The changes are part of new legislation heading to Gov. Rick Scott’s desk for his signature. The House bill would provide $4.8 million to create the Agency for State Technology, including 25 full-time positions for fiscal year 2014 to 2015 and a CIO position. That person would be appointed by the governor and confirmed by the senate.
“The Florida House is committed to improving the efficiency of our state government and saving taxpayer dollars,” said House Speaker Will Weatherford upon the bill’s passage. “This bill will help modernize the state’s IT infrastructure and ensure Florida is no longer the only state in the nation without a chief information officer.”
Here’s what the bill would do:
• Create several positions within the Agency for State Technology, or AST, including a chief planning officer, six strategic planning coordinators, chief operations officer, chief information security officer and a chief technology officer.

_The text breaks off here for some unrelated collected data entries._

Calculated properties

## trigonal HfPtS3Te in P3m1, +4.5% uniaxial strain along [0001]
TPSS results
median energy of optical transitions: 2.814 eV

## cubic MgHfPb2O6 (magnesium hafnium lead oxide) in F-43m
HSE06+BSE results
median energy of optical transitions: 5.893 eV

## cubic silver tetracyanoborate (AgBC4N4) in P-43m, +1.6% biaxial strain in the (001) plane, other dimensions held
r²SCAN+rVV10 results
median energy of optical transitions: 8.253 eV

## orthorhombic calcium zirconium oxide in Pnma, +0.8% uniaxial strain along [010]
r²SCAN results
median energy of optical transitions: 8.717 eV
strain energy: 0.573 meV atom⁻¹
stress along the uniaxial loading direction (positive for tension): 1.992 GPa

## monoclinic Sn2Pt2S3Se5 in Pm, on the lattice of Ti2Pt2S3Se5
r²SCAN+rVV10 results
median energy of optical transitions: 3.337 eV

## SnTiBr6 in Fm-3m
HSE06+BSE results
median energy of optical transitions: 2.911 eV

## orthorhombic silicon diselenide (SiSe2) in Ibam, at 6 GPa
HSE06+BSE results
median energy of optical transitions: 5.928 eV

## hexagonal HgSnSeTe in P63mc, at 4.5 GPa
LAK results
remark: doubtful: so small a gap may close between the k-points
median energy of optical transitions: 3.260 eV

## beta-magnesium diphosphate in C2/m
mTASK results
median energy of optical transitions: 17.08 eV

## hexagonal strontium nickelate in P63/mmc, at 3 GPa
G0W0+BSE results
remark: doubtful: the differences between the cells may be largely numerical noise or rounding
median energy of optical transitions: 6.292 eV

## trigonal MgCd3SeTe3 in P3m1, -3.6% biaxial strain in the (0001) plane
r²SCAN results
median energy of optical transitions: 5.084 eV
strain energy: 21.03 meV atom⁻¹
mean in-plane stress (negative in compression): -2.798 GPa

## rhombohedral copper aluminum sulfide (CuAlS2) in R3m
r²SCAN results
median energy of optical transitions: 6.334 eV

## tetragonal CsAgCdS2 (cesium silver cadmium sulfide) in I-4m2
G0W0+BSE results
median energy of optical transitions: 6.173 eV

## monoclinic In3Al2Sb3As2 in Cm
r²SCAN results
median energy of optical transitions: 3.654 eV

## monoclinic BaCaAl2O5 (barium calcium aluminum oxide) in Cm, on the lattice of SrCaAl2O5
r²SCAN results
median energy of optical transitions: 10.76 eV

## 4H-zinc(II) sulfide, -0.5% biaxial strain in the (11-20) plane
GGA-PBEsol results
median energy of optical transitions: 6.179 eV
strain energy: 0.507 meV atom⁻¹
mean in-plane stress (negative in compression): -0.692 GPa

## zinc-blende magnesium selenide in F-43m, -3% biaxial strain in the (001) plane
mTASK results
median energy of optical transitions: 9.363 eV

## monoclinic PbSnMgTe3 (lead tin magnesium telluride) in C2
r²SCAN results
median energy of optical transitions: 2.459 eV

## ZnGeP2 in Pmn21
r²SCAN+rVV10 results
median energy of optical transitions: 3.913 eV

## monoclinic Al3BNP3 in Cm, +1% biaxial strain in the (010) plane
mBEEF results
median energy of optical transitions: 5.495 eV

## rhombohedral Ag3GeF7 in R3m, on the lattice of Ag3TiF7
BEEF-vdW results
median energy of optical transitions: 8.962 eV

## thortveitite-type Sc2Ge2O7 in C2/m, at 3 GPa
BEEF-vdW results
median energy of optical transitions: 8.266 eV

## trigonal CsInBiH (cesium indium bismuth hydride) in P3m1, -1% biaxial strain in the (0001) plane
r²SCAN results
median energy of optical transitions: 2.674 eV
strain energy: 1.322 meV atom⁻¹
mean in-plane stress (negative in compression): -0.572 GPa

## tetragonal Au2GaAsSe4 in I-4, on the lattice of Ag2GaAsSe4
GGA-PBEsol results
median energy of optical transitions: 1.854 eV

## β-tin(II) sulfide, -0.8% uniaxial strain along [010]
rev-vdW-DF2 results
median energy of optical transitions: 2.449 eV
strain energy: 0.317 meV atom⁻¹
stress along the uniaxial loading direction (positive for tension): -0.458 GPa

## monoclinic copper germanium sulfide
HSE12s results
median energy of optical transitions: 5.068 eV

## Ti2Cl3Br3 in Amm2, +3% biaxial strain in the (010) plane, other dimensions held
r²SCAN+D3(BJ) results
median energy of optical transitions: 4.347 eV
strain energy: 7.172 meV atom⁻¹
mean in-plane stress (negative in compression): 1.619 GPa

## PtTl2F6 in P-3m1, -3% uniaxial strain along [1-100]
GGA-PBEsol results
median energy of optical transitions: 6.838 eV
strain energy: 1.779 meV atom⁻¹
stress along the uniaxial loading direction (positive for tension): -0.983 GPa

## monoclinic Ag4Hf2Se5S in Pm
GGA-PBEsol results
median energy of optical transitions: 3.409 eV

## Cu2CdSiTe4 in Fmm2
r²SCAN results
median energy of optical transitions: 3.662 eV

## hexagonal lead(II) telluride (PbTe) in P63/mmc, -1% uniaxial strain along [0001]
TASK results
median energy of optical transitions: 3.384 eV

## cubic ScB3N4 in P-43m, P-42m order
r²SCAN results
median energy of optical transitions: 8.886 eV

• Task the AST with developing and implementing IT architecture standards, establishing project management and oversight standards and performing project oversight for state agency IT projects that cost at least $10 million. The AST would have to review all state agency IT projects that cost $250,000 or more.
• Require the AST to oversee cabinet agency IT projects that total $25 million or more and impact other agencies. The AST would also identify opportunities for standardizing and consolidating common IT services.
The bill would establish the AST within the Department of Management Services for budgetary purposes only, says DMS Communications Director Ben Wolf; the head of DMS would not have supervisory authority over the new technology organization.
Unlike Florida’s defunct Agency for Enterprise Information Technology, the AST would have adequate staffing, and the CIO would have greater authority to make decisions, says Joel Ramos, senior legislative assistant to Sen. Jeremy Ring. Ring, a former Yahoo executive, has strongly supported the creation of a state IT agency, headed by an empowered CIO.
“It was envisioned that the CIO would have the ability to do what he needed to do to be successful,” says Ramos.
When asked whether the governor is in favor of the bill, spokesman John Tupps said the governor’s office will review the legislation when it reaches his desk. Government Technology explains the political strife that led to defunding the Agency for Enterprise Information Technology.
Florida is the only state without a CIO to oversee an estimated $733 million a year in IT spending, according to the National Conference of State Legislatures.
“You leave it to the CIO to tell us what we have, tell us how to use what we have, and let’s go from there,” says Ramos.